While showing off and being arrogant is completely not cool, taking your gleaming sports car for a little stroll every day is an act of public interest — you’re providing visual stimulation to onlookers and also offering the aspirational factor.

I’m all in favour of flaunting it if you’ve got it. That’s the conclusion I came to, anyway, when, as a member of the Tag Heuer Celebrity Club, I was recently invited for a lavish brunch at the Armani Hotel, and offered an opportunity to drive a stunning summer-yellow dream-on-four-wheels: a McLaren 12C sports car.

I’ve driven a Ferrari before but this was the first time for me in a McLaren and I couldn’t wait to get behind the wheel and hit the fast lane on Shaikh Zayed Road on that beautiful sunny winter morning.

I — grudgingly — kept within the 120km/h speed limit, knowing very well this was no justice to my yellow beauty. Completely enjoying the adrenalin rush, it took me a while to notice passing cars slowing down next to me, some deftly trying to click pictures of my McLaren and me while others made do with getting a closer look. As a TV personality, I’m used to attention but the kind of obsessive glances I got that day surprised me a bit.

It made me ponder — is it this need for attention and admiration that inspires people to buy sports cars? Or is it the need for speed — then again, you can’t exceed the (suddenly conservative) 120km/h unless you keep aside a budget for speeding fines (I believe some people do that), and take risks with life.

Three friends — all sports car owners — told me they had bought their sports car when they felt they had “arrived” in life — in all aspects, professionally and personally.
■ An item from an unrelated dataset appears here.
Computed values

MoCoP (100) surface (Pnma), 8.6 Å film / DFT-PBEsol / specific surface energy: 3.29 J m-2
Mg2Ga (0001) surface (P63/mmc), 7.2 Å film / DFT (r2SCAN) / specific surface energy: 0.66 J m-2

Investment bank chairman Manoj Prasad now drives a Ferrari Italia (he’s had a McLaren and Lamborghini in the past). What he loves most about owning a luxury sports car is the stunning exterior and the attention it gets, while speed matters too. He drives his Ferrari for special events and weekends — and drives another luxury car during the week.

And it’s not just the guys. Vimi Joshi, MAC Cosmetics’ senior make-up artist in the UAE, dreamt of having a Porsche since she was seven. After years of travelling and working hard in her career, she decided to give herself something special. Though buying her bright red Porsche convertible was an impulse buy, she told me she is grateful every day that she made that purchase

There is a downside of owning a sports car, entrepreneur and Ferrari owner Ajay Bindoo tells me — the maintenance. He has to change his tyres after every Ferrari Club Autodrome drive, and also has to give the car for servicing.

With even the Dubai Police fleet now running luxury cars such as Mercedes, BMW and Lamborghini, it would be a crime not to drive a fast car in this city, he justifies.